Examine each line of the data. Copy the line if it includes the word "below".

__Material provided__.

▽

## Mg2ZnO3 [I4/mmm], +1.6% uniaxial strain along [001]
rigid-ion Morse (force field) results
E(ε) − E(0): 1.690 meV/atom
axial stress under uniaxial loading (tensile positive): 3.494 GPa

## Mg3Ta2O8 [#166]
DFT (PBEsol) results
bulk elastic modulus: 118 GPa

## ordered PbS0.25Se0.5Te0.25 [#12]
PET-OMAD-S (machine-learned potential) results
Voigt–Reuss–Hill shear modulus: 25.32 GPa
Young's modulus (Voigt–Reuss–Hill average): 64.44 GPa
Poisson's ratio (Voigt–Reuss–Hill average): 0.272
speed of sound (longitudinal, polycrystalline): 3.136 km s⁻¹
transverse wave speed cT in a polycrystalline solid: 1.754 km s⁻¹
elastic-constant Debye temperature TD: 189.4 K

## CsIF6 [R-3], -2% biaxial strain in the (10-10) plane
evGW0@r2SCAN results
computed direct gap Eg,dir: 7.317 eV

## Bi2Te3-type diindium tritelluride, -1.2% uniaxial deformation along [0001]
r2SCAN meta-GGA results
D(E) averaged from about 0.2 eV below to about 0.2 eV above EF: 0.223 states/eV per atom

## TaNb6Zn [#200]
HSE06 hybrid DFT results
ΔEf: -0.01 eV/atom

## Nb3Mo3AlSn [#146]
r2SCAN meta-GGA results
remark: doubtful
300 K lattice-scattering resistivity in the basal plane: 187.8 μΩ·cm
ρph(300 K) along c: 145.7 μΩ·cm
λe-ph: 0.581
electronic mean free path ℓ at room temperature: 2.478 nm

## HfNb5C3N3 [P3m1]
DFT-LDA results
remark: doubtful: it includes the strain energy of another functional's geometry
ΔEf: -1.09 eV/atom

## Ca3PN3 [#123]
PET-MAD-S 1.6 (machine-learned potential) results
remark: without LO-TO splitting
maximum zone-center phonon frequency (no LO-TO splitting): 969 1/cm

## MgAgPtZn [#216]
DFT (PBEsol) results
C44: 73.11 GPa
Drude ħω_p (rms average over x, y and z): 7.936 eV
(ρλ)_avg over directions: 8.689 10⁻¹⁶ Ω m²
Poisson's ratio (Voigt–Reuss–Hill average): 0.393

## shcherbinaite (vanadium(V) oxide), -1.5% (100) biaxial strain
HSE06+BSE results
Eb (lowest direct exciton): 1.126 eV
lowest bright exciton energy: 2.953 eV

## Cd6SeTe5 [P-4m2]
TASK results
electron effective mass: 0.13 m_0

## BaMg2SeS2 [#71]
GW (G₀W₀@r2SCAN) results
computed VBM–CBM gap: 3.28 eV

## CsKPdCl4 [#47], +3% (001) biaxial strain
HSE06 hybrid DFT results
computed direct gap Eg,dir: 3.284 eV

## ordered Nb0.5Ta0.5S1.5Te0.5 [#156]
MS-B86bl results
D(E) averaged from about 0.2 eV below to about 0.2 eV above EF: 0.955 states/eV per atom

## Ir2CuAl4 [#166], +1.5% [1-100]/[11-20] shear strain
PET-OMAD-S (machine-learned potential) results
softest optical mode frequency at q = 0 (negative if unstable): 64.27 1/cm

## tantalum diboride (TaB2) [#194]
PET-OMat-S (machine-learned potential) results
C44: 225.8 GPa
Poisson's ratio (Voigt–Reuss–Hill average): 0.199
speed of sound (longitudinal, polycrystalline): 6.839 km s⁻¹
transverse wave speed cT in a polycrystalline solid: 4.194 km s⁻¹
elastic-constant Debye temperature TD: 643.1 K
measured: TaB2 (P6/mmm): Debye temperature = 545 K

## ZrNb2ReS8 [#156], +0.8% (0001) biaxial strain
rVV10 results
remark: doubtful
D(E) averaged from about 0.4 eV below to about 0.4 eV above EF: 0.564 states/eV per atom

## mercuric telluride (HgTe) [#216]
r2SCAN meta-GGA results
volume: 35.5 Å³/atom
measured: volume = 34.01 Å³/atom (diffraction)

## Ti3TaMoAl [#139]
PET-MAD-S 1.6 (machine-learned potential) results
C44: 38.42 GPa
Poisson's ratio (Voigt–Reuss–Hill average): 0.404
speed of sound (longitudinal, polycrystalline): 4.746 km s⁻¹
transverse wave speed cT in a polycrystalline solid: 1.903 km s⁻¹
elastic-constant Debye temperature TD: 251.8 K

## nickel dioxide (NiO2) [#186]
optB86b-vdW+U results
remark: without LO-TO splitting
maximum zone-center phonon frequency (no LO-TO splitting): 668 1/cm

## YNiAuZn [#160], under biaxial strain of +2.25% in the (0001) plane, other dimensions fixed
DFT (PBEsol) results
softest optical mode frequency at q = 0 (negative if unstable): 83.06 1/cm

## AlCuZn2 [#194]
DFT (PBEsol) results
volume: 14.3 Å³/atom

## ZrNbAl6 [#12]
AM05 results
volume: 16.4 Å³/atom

△
▽

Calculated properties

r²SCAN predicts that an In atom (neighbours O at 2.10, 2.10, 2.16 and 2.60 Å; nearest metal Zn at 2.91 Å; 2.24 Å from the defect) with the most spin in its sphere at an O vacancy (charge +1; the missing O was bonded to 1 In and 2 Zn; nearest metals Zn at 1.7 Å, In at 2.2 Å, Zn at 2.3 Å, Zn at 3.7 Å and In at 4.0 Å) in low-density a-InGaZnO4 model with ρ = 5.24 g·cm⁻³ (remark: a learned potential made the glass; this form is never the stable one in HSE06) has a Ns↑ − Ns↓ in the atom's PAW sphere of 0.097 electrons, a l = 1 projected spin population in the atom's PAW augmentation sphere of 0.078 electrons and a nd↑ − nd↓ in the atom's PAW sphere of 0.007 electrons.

△

__Your solution__.
D(E) averaged from about 0.2 eV below to about 0.2 eV above EF: 0.223 states/eV per atom
D(E) averaged from about 0.2 eV below to about 0.2 eV above EF: 0.955 states/eV per atom
D(E) averaged from about 0.4 eV below to about 0.4 eV above EF: 0.564 states/eV per atom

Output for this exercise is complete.